Secretary of State Hillary Clinton scolded Pakistan leaders for not going after al-Qaida and just pretending they didn't see a problem that everyone else in the world could see. Ouch! Imagine Hillary Clinton lecturing you on turning a blind eye to a problem that the rest of the world could see.
The White House has approved a new plan to pay members of the Taliban to change sides and support the U.S. If this works, they're going to try the same plan with members of Fox News.
Actually the program has a catchy title. It’s called, “Don't Ask, Don't Taliban.”
A year ago today Barack Obama was elected president. In one short year, Obama’s slogan has gone from “Yes We Can” to “Wow This Is Freakin’ Hard!”
Reporters say that President Obama has been skipping meals lately, and new photographs show that he’s lost a lot of weight. If this is true, then maybe Obama really has lost touch with the American people.
Former President Bush is in Japan and he was met by protestors carrying signs that said, “Arrest Bush” and “Bush Is a War Criminal.” When he saw the signs, Bush said, “Thanks for making me feel at home.”
Walt Disney Theme Parks have started giving visually impaired visitors a hand-held device that describes the attractions they are seeing. Apparently it’s a tape-recorder that keeps repeating, “You are standing in a line of 300 people."

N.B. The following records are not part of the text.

{"formula": "HgZnSn2As4", "sg": "I4122", "xc": "ML-r2SCAN+rVV10", "ωp [eV]": 0.7}
{"formula": "La(111) on TiSi2(001) (C54 structure)", "xc": "ML-r2SCAN+rVV10", "remark": "this method failed a lab check", "work of separation (WoS) [J/m2]": 2.7}
{"formula": "orthorhombic palladium chloride", "sg": "Pnnm", "case": "(100) facet", "xc": "ML-r2SCAN+U", "surface energy [J/m2]": 0.2}
{"formula": "monolayer Bi₂Se₃ supported on Sn(101)", "xc": "ML-r2SCAN+rVV10 with HSE06 band edges", "remark": "this method failed a lab check", "Schottky barrier to the conduction band [eV]": -0.8}
{"formula": "Fe(110)/V-ended SrVO₃(001)", "xc": "ML-r2SCAN+rVV10", "remark": "this method failed a lab check", "work of separation (WoS) [J/m2]": 2.6}
{"formula": "interface of InGaSb (18.75% In) with MgS₀.₅₆₂₅Se₀.₁₂₅Te₀.₃₁₂₅, coherently strained to (001)-oriented InAs", "xc": "ML-HSE06 with spin–orbit coupling", "remark": "this method failed a lab check", "valence band offset ΔEv (positive if lower in MgS₀.₅₆₂₅Se₀.₁₂₅Te₀.₃₁₂₅) [eV]": 1.8}
{"formula": "orthorhombic ThFe₅P₃", "sg": "Pnma", "case": "phosphorus–iron anti-site defect pair, charge: 0", "xc": "ML-r²SCAN", "energy cost of swapping two nearby atoms [eV]": 2.9}
{"formula": "amorphous Ba₂₇Te₁₆S₅₇", "xc": "ML-r2SCAN+rVV10", "remark": "a learned potential made the glass", "formation energy per atom [eV atom⁻¹]": -1.0}
{"formula": "tetragonal Si₃₂C₃₁", "sg": "P4̄2m", "xc": "ML-HSE", "predicted Eg [eV]": 1.8}
{"formula": "Pt₂Ge on an AlN(0001̄) substrate", "xc": "ML-r²SCAN", "interfacial energy per unit area (γ_int) [J/m2]": 1.6}
{"formula": "amorphous Zr59La31Hf10 oxide", "xc": "ML-r2SCAN with HSE06's shift", "remark": "a learned potential made the glass; this method failed a lab check", "predicted Tauc band gap [eV]": 5.2}
{"formula": "amorphous As₄₁Se₄₀S₁₉", "xc": "ML-r²SCAN", "remark": "a learned potential made the glass", "ε(0)": 10}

The ratings for the World Series are tremendous. I know this: The Mets are at home watching . . .
Ratings are so good, Fox offered Melky Cabrera the 10 p.m. slot.
Al Gore, winner of the Nobel Prize, is on the show. I wish he were here last night. I could have used the help. During the course of the show, the climate went from bad to worse.

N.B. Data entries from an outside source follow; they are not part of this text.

SrTi₅O₁₁ (#14) by ML-r²SCAN => hole mass 5.6 m₀
LaMn₇I₂Br₆O₈ (#91) by ML-r²SCAN+rVV10 => hole mass 2.95 m₀
CaCuPt₂O₆ (#65) by ML-r²SCAN => hole mass 2.27 m₀
beta-HfB₂O₅ by ML-r²SCAN => hole mass 4.2 m₀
# A fitted model's guesses for materials that may not exist (not first-principles results)

With ML-r²SCAN shifted to the HSE06 gap, we obtain for Rb2LiHfOF5 in I4mm a refractive index at 589 nm of 1.56.
Calculations on NaLaSn2Se4 in P2/m with ML-r²SCAN+rVV10 shifted to the HSE06 gap yield a refractive index at 589 nm of 3.76.
Calculations on KTa3O8 in Cmcm with ML-r²SCAN shifted to the HSE06 gap yield a refractive index at 589 nm of 1.98.
With ML-r²SCAN shifted to the HSE06 gap, we obtain for BiScTeO6 in P4_2nm a refractive index at 589 nm of 2.27.
Calculations on Cs2LaGaO4 in P2/m with ML-r²SCAN shifted to the HSE06 gap yield a refractive index at 589 nm of 1.90.
With ML-r²SCAN shifted to the HSE06 gap, we obtain for CuInHfS3 in P21/m a refractive index at 589 nm of 3.36.
Calculations on BaZnB2O5 in C2 with ML-r²SCAN shifted to the HSE06 gap yield a refractive index at 589 nm of 1.69.
Calculations on HAu(IO3)4 in C2 with ML-r²SCAN shifted to the HSE06 gap yield a refractive index at 589 nm of 2.15.
Calculations on Na4Zn7(PO4)6 in Cm with ML-r²SCAN+U shifted to the HSE06 gap yield a refractive index at 589 nm of 1.60.
Calculations on Ba2GaUO6 in Fm-3m with ML-r²SCAN+U shifted to the HSE06 gap yield a refractive index at 589 nm of 2.07.
Calculations on Sr4Ca2S9 in Pbam with ML-r²SCAN+rVV10 shifted to the HSE06 gap yield a refractive index at 589 nm of 2.29.
With ML-r²SCAN shifted to the HSE06 gap, we obtain for MgZnWSO6 in P-1 a refractive index at 589 nm of 2.02.
With ML-r²SCAN shifted to the HSE06 gap, we obtain for Mn6TlC3N6F9 in P-3m1 a refractive index at 589 nm of 1.80.
Calculations on Ba2CaAl2S6 in C2/m with ML-r²SCAN shifted to the HSE06 gap yield a refractive index at 589 nm of 2.19.
With ML-r²SCAN+rVV10 shifted to the HSE06 gap, we obtain for LuSBr in Pmmn a refractive index at 589 nm of 2.23.
Calculations on TaTl3In2PtSe6O3 in C2/c with ML-r²SCAN shifted to the HSE06 gap+SOC yield a refractive index at 589 nm of 3.47.
With ML-r²SCAN+rVV10 shifted to the HSE06 gap, we obtain for Rb2CuCl5 in I4mm a refractive index at 589 nm of 1.196.
With ML-r²SCAN+U shifted to the HSE06 gap, we obtain for Ba3Pt2HfO9 in P63/mmc a refractive index at 589 nm of 2.26.
Calculations on SrTh2Se5 in P2_1/c with ML-r²SCAN+rVV10 shifted to the HSE06 gap yield a refractive index at 589 nm of 3.09.
Calculations on Ba2Cu5F14 in P2_1/c with ML-r²SCAN shifted to the HSE06 gap yield a refractive index at 589 nm of 1.57.
With ML-r²SCAN+rVV10 shifted to the HSE06 gap, we obtain for Fr2InCeSe4 in P213 a refractive index at 589 nm of 2.16.
Calculations on Ca5MgMn2Se8 in P1 with ML-r²SCAN shifted to the HSE06 gap yield a refractive index at 589 nm of 2.47.
Calculations on CoBr3 in Pm-3m with ML-r²SCAN shifted to the HSE06 gap yield a refractive index at 589 nm of 2.87.
Calculations on BaGe(BO3)2 in R-3c with ML-r²SCAN+rVV10 shifted to the HSE06 gap yield a refractive index at 589 nm of 1.75.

Top Ten Least Popular Musical Standards Presented By Michael Buble
"Somewhere over the rainbow, way up high, Northwest pilots are napping, or web surfing when they fly"

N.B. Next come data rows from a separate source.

# A fitted model's guesses for possibly hypothetical materials (not simulated directly)

## LaRh3 on 3C-SiC (110)
ML-r2SCAN with HSE06 band edges results
remark: this method failed a lab check
hole barrier: 1.55 eV

## Nb3Pt on Si (111), with segregated O
ML-r2SCAN with HSE06 band edges results
remark: this method failed a lab check
hole barrier: 0.68 eV

## CoIn2 on GaN (000-1)
ML-r2SCAN with HSE06 band edges results
remark: this method failed a lab check
hole barrier: 1.45 eV

## VSn2 on 3C-SiC (001)
ML-r2SCAN with HSE06 band edges results
remark: this method failed a lab check
hole barrier: 1.73 eV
| Crystal | Symmetry | Method | Estimated E_gap [eV] |
|---|---|---|---|
| BeZnH11C12Cl3O4 | C2/c | ML-HSE06 | 4.6 |
| SrFe5OsO11 | P-1 | ML-HSE06 | 2.0 |
| Ca2HIO6 | Cm | ML-HSE06 | 4.3 |
| Cu2Sc2O5 | P2_1/m | ML-HSE06 | 3.2 |
| Fr2NiBr5 | P4/mmm | ML-HSE06 | 1.0 |
| C39H31NO4S | P1 | ML-HSE06 | 3.3 |
| BaNiSi4O10 | P4/ncc | ML-HSE06 | 5.1 |
| Nb2O5 | P6_3/mmc | ML-HSE06 | 3.4 |
| InS | P-6m2 | ML-HSE06 | 1.6 |
| N2TeO6 | P42/mnm | ML-HSE06 | 2.7 |
| CsScH2As2O8 | C2/c | ML-HSE06 | 6.1 |
| GeBPSe | P2_1 | ML-HSE06 | 1.3 |
| CuPtGe2O7 | C2/m | ML-HSE06 | 3.3 |
| Cs7Au5O2 | Immm | ML-HSE06 | 1.7 |
| ClH3At | Pnma | ML-HSE06 | 3.7 |
| NpIn2SnCl4F5 | P3m1 | ML-HSE06 | 3.2 |
| In4Bi2Te3Se15 | P21/m | ML-HSE06 | 1.2 |
| Cd5MnBr12 | C2/m | ML-HSE06 | 3.7 |
| NbAlO4 | I41/amd | an ML model of an optimally tuned hybrid with spin-orbit coupling | 5.0 |
| AlGa3Ni3Rh2O12 | P4_2/nmc | ML-HSE06 | 3.1 |
| NbBIrPtS5 | C2/m | ML-HSE06 | 0.2 |
| Sr2Ag2Al | Fdd2 | ML-HSE06 | 0.0 |
| MgY2GeN4 | Pmn21 | ML-HSE06 | 2.9 |
| RuTaO5 | Cc | ML-HSE06 | 1.8 |
| Na2MgCl4 | I-4 | ML-HSE06 | 6.3 |
| Fr2Mg2S3 | C2/m | ML-HSE06 | 3.2 |
| In7Nb3O18 | P1 | ML-HSE06 | 3.8 |
| SrCaCd2H8 | I-4m2 | ML-HSE06 | 3.7 |
| Ca8Y7Sc8AlSe32 | Cm | ML-HSEsol | 2.1 |
| FeCo6Rh2 | C2/m | ML-HSE06 | 0.0 |
| NbPdNiSb | F-43m | ML-HSE06 | 0.0 |
| Sc2NiIn | Fm-3m | ML-HSE06 | 0.0 |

"I had trouble fittin' into my new pants, so I returned them to J.Crew.com"
"When you hear it explained, that the ice caps have waned, that's Al Gore"
"Ev'ry time I check my 401k, I die a little"
"Too darn hot, I'm too darn hot, my temperature is a-hundred-and-two, my body aches and my lips have turned blue, I hallucinate talking kangaroos, missed my flu swine shot"
"Bernie — pension reamer, Ponzi schemer — you bastard, Bernie, you robbed the old and poor, and now you're inmate 61727-054"
"Obama called you jackass, Kanye Kanye Kanye Kanye"
"S'wonderful, s'marvelous, we're almost done, with this lame list"
"Don't know why, claimed his son was in the sky, insane balloon dad"
"For $37.95 this was mine, you can't take it, I feel more alive when I'm wearing my Slanket, I don't need nothin' else, now that I've got a blanket with sleeves"
There’s a new poll out on the sexiest accent. It’s the Irish accent. I thought, “No way! It’s not even an accent; they’re just drunk.”
It’s Japanese Culture Day. I celebrate every year: I put on a kimono and giggle like a Japanese school girl.
I’ve never understood Japanese dining. I always thought it was a put-on. “Let’s see if we can get these people to eat raw fish with sticks . . . and then get them to drink hot wine . . . and then we’ll make them sit on the floor without shoes . . .”
Today was Election Day. It’s not like the last election I voted . . . you don’t text in your vote . . .
Everyone who voted got an “I Voted” swine flu mask.
It looks like New York City Mayor Michael Bloomberg will win a third term. He spent the most on the election in New York history . . . just barely exceeding the New York Yankees salary cap.